:: TASK 1 ::
Answer these questions from the storytelling advice below, marking your answers with the same letters.
(a) What did the writer's voice once sound like?
(b) What are most audiences willing to do when a storyteller pauses to think?
(c) How can the wrong story at the wrong time affect young children?
:: TASK 2 ::
List all the filler words that the storytelling advice names as ones to avoid.

:: EXCERPT TO READ ::
--------
7. Develop Your Storytelling Voice

Finding a clear, elegant voice your listeners can follow
People sometimes ask, “What if I do not like my voice?”
Listeners today hear every kind of voice in media, and they are surprisingly flexible. My own voice has changed over the years. I once had a strong Southern drawl and a much higher pitch.
Here is my best advice:
- Do not use your casual “around the house” voice.
- Find your elegant voice, the one you would use if you stood up to speak to a room full of people you respect.
- Pay attention to diction. Let your sentences start and finish cleanly, whatever your accent.
- Keep your grammar solid. Make sure subjects and verbs agree.
- Avoid filler words like “uh,” “like” and “you know.” Silence is better.
You will need to pause and think while you tell a story. That is normal. Most audiences are perfectly willing to wait a beat for you to find the right words. Practicing this kind of mindful speaking will make your storytelling voice stronger and more trustworthy.
8. Choose Age Appropriate Stories
Matching story themes to the developmental stage
Young children are tender. The wrong story at the wrong time can frighten or confuse them more than you intend.
--------
:: DATA PROVIDED ::
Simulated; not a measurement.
{"molecule": "SiI(OMe)", "what": "The cross section and rate for the ionisation of iodo(methoxo)silicon by electrons, with its polarisability, in the gas", "formula": "CH3IOSi", "ligands": {"OMe": "methoxo"}, "about": "Each species is calculated as one molecule in vacuum, in its lowest form found. Molecules are chosen to fill series, and some have never been made.", "series": ["The ions of Si(OMe)X, in the gas", "The ions of SiIX, in the gas", "The ions of SiI₂₋ₙ(OMe)ₙ, in the gas", "The ions of SiI(OMe)ₙ, in the gas"], "method": {"structure": "The lowest form found of the neutral, a singlet, from starts that the learned potential OrbMol-v2 proposed. It was relaxed in ωB97X-D3(BJ), in PySCF.", "cross_section": "The binary-encounter-Bethe (BEB) model of Kim and Rudd (Phys. Rev. A 50, 3954), a formula with no fitted constant, on the binding and kinetic energies of Hartree–Fock orbitals from PySCF 2.15.1. Those are in def2-TZVP. The highest level is moved to ωB97M-V's vertical ionisation energy, and the others keep Hartree–Fock's, which are often too deep. The rates depend strongly on those levels, so they're rougher than the peak. It's the total over all the ions that a collision gives, but leaves out excitation followed by autoionisation. Atoms beyond Ne have that basis uncontracted, and SBKJC core potentials, after Huo and Kim (Chem. Phys. Lett. 319, 576). Ionisation from those cores is left out.", "dipole_and_polarisability": "ωB97M-V without its VV10 term, in PySCF, with all electrons in x2c-TZVPPall and diffuse functions. The polarisability is the electronic part alone, from the dipole in small static fields."}, "checks_against_measurements": ["On 21 measured peak cross sections of main-group molecules (organics, etchants and a few radicals), BEB is off by a mean of 1.41 Å² (15.7%), which passes the limit of 20% that was set beforehand, as do its trends. It had no case like this one, so this counts as unchecked.", "The rates, and the cross sections away from the peak, aren't checked.", "On 16 measured polarisabilities (of hydrides, halides, three metallocenes and OsO4), ωB97M-V is off by a mean of 0.31 Å³ (3.6%), which passes the limit of 6% that was set beforehand, as do its trends. It had no case like this one, so this counts as unchecked."], "vertical_ionisation_energy_eV": {"ωB97M-V": 9.01, "PBE0-D3(BJ)": 8.91, "r²SCAN-D4": 8.82, "B2GP-PLYP-D3(BJ)": 8.92, "CCSD(T)": 9.01}, "Hartree–Fock_orbitals_[binding_eV,kinetic_eV,electrons]": [[9.2, 15.5, 2, "moved to the ionisation energy"], [10.2, 13.7, 4], [13.1, 35.9, 2], [13.5, 46.1, 2], [14.7, 27.6, 2], [17.7, 37.6, 4], [19.5, 41.3, 2], [24.2, 10.6, 2], [26.1, 41.1, 2], [37.6, 69.8, 2], [307.3, 436.0, 2], [560.2, 794.4, 2]], "BEB_cross_section_Å²": {"10 eV": 0.25, "12 eV": 1.44, "15 eV": 3.33, "20 eV": 6.2, "30 eV": 9.86, "50 eV": 12.3, "70 eV": 12.5, "100 eV": 11.8, "200 eV": 8.94, "500 eV": 5.09, "1000 eV": 3.05}, "its_peak": {"eV": 63, "Å²": 12.6}, "BEB_rate_coefficient_for_Maxwellian_electrons_m³_per_s": {"kT = 2 eV": {"value": 6.5e-16, "with_the_methods'_highest_and_lowest_ionisation_energies": [6.5e-16, 6.9e-16]}, "kT = 3 eV": {"value": 4.4e-15, "with_the_methods'_highest_and_lowest_ionisation_energies": [4.4e-15, 4.6e-15]}, "kT = 5 eV": {"value": 2.4e-14, "with_the_methods'_highest_and_lowest_ionisation_energies": [2.4e-14, 2.5e-14]}, "kT = 10 eV": {"value": 1.1e-13, "with_the_methods'_highest_and_lowest_ionisation_energies": [1.1e-13, 1.1e-13]}}, "in_ωB97M-V": {"dipole_moment_D": 2.04, "mean_polarisability_Å³": 12.5}, "atoms_in_ωB97X-D3(BJ)_Å": "Si 0.000 0.000 0.000; I -0.150 1.558 -1.952; C 2.514 -0.717 -1.125; O 1.429 -0.732 -0.209; H 2.652 -1.728 -1.514; H 2.317 -0.027 -1.947; H 3.415 -0.410 -0.592", "run_times": ["ωB97X-D3(BJ) relaxations of a neutral species, with its vibrations, and its single points in four functionals and with spin–orbit coupling, and its ions at that structure, its Hartree–Fock orbitals and its dipole in small fields, in PySCF (7 atoms): 563 s on 4 vCPUs (AMD EPYC)."]}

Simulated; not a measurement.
{"formula": "Ca2PdAlO6", "space_group": "P2_1/c", "property": "orbital make-up of the electronic states", "method": {"name": "r²SCAN, with Löwdin's projections of the states", "program": "our DFT code", "known_error": "In our tests on 61 crystals, our DFT code and VASP agreed within 0.05 eV on a centre and 1 point on a share nine times in ten, but another choice of orbitals often changes a share by 10 to 60% of itself, and typically moves a centre by 0.1 eV, or by 0.3 for an early metal's d and 0.7 for a metal's p."}, "notes": ["Our DFT code projects the states on free atoms' orbitals, made orthogonal by Löwdin's method, and our own script averages over energy, so counts and shares are approximate.", "A shell's centre is the mean energy of the middle 80% of its filled states, over all its element's atoms, and its marks are the means around their 10% and 90% points. Its count includes its share of the bonds, so a formally empty shell has one too.", "What a shell has below the lowest energy that is counted, as in the 2s bands of N, O and F, is left out, so its count can be short.", "Energies are from the Fermi level, and states are counted down to −12 eV. A shell may have gaps between its marks, so its centre is a mean and needn't be a level. Weight in a distant band can pull a mark far out, and the centre too.", "Densities of states are of both spins, and are converged to about 5%, except beside narrow peaks and in dips. Those at the Fermi level are averaged over about 0.1 eV, so beside a steep edge they take in its tail.", "The rest of the states lies in shells that aren't named, such as most elements' outer s, or in no orbital, as between the atoms. Most metals' empty p shells aren't projected on, so their neighbours' counts and shares take in part of that weight.", "The empty d shell of Ca is projected on for the shares, and not for the counts.", "The d shell of Ca is wide enough to take in part of the neighbours' states, so its weight at the Fermi level can be too high."], "caution": "The crystal's structure or ground state is in some doubt; see the notes after the results.", "values": {"filled_shells": {"Pd 4d": {"electrons_per_atom": 7.7, "centre_eV": -4.3, "lower_mark_eV": -6.1, "upper_mark_eV": -0.6}, "Al 3p": {"electrons_per_atom": 0.6, "centre_eV": -4.09, "lower_mark_eV": -6.0, "upper_mark_eV": -1.5}, "O 2p": {"electrons_per_atom": 5.1, "centre_eV": -2.29, "lower_mark_eV": -5.4, "upper_mark_eV": -0.5}}, "states_at_the_fermi_level_per_eV_per_atom": 0.54, "mean_states_per_eV_per_atom_in_ranges_from_the_fermi_level": {"−1.5 to 0 eV": 0.95, "−0.3 to 0 eV": 0.8, "0 to 0.3 eV": 0.33, "0 to 1.5 eV": 0.067}, "shares_at_the_fermi_level_percent": {"O 2p": 74, "Pd 4d": 21, "Ca 3d": 2, "the rest": 2}, "states_at_the_fermi_level_per_eV_per_atom_of_its_element": {"Ca 3d": 0.063, "Pd 4d": 1.15, "Al 3p": 0.008, "O 2p": 0.67}}, "structure": {"cell": {"a": 5.308, "b": 5.387, "c": 9.193, "beta": 125.19}, "sites": [["Ca", "4e", 0.2394, 0.0485, 0.7498], ["Pd", "2a", 0, 0, 0], ["Al", "2d", 0.5, 0, 0.5], ["O", "4e", 0.1685, 0.2009, 0.4585], ["O", "4e", 0.2576, 0.7126, 0.457], ["O", "4e", 0.3376, 0.0173, 0.256]], "relaxed_in": "r²SCAN", "starting_structure": "a calculated one from the Alexandria database"}, "ground_state": {"method": "r²SCAN", "program": "our DFT code", "energy_above_hull_meV_per_atom": 75, "magnetic_order": "none", "kind_of_order_is_decided_in_this_method": false}, "notes_on_the_results": {"notes": ["Within 1.5 eV of the Fermi level the density of states, per eV and atom and averaged over about 0.1 eV, is highest (1.24) at −0.70 eV. It stays above half of that from −2.38 to −0.03 eV, which reaches beyond those 1.5 eV. Within 1.5 eV of the Fermi level it is lowest (0.000) at +1.10 eV.", "The remaining notes are on the crystal's structure and ground state.", "The magnetic order is undecided, since the lowest states are too close to rank with confidence."]}, "run_times": {"this_property": ["Our DFT code, r²SCAN single point with density of states, 2 runs (20 atoms, 245 k-points, 1,404-point k-mesh for the density of states): 49 to 64 s each on 16 vCPUs (AMD EPYC).", "Of these, the runs added for the analysis of the shells (methods run: r²SCAN) used 17 vCPU-minutes.", "Of these, the runs added for the analysis of the Fermi level (methods run: r²SCAN) used 13 vCPU-minutes.", "A calculation may also rest on runs that weren't added for it."]}}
--------
:: REPLY 1 ::
(a) It had a strong Southern drawl and a much higher pitch.
(b) They are willing to wait a beat for the storyteller to find the right words.
(c) It can frighten or confuse them more than intended.

:: REPLY 2 ::
- uh
- like
- you know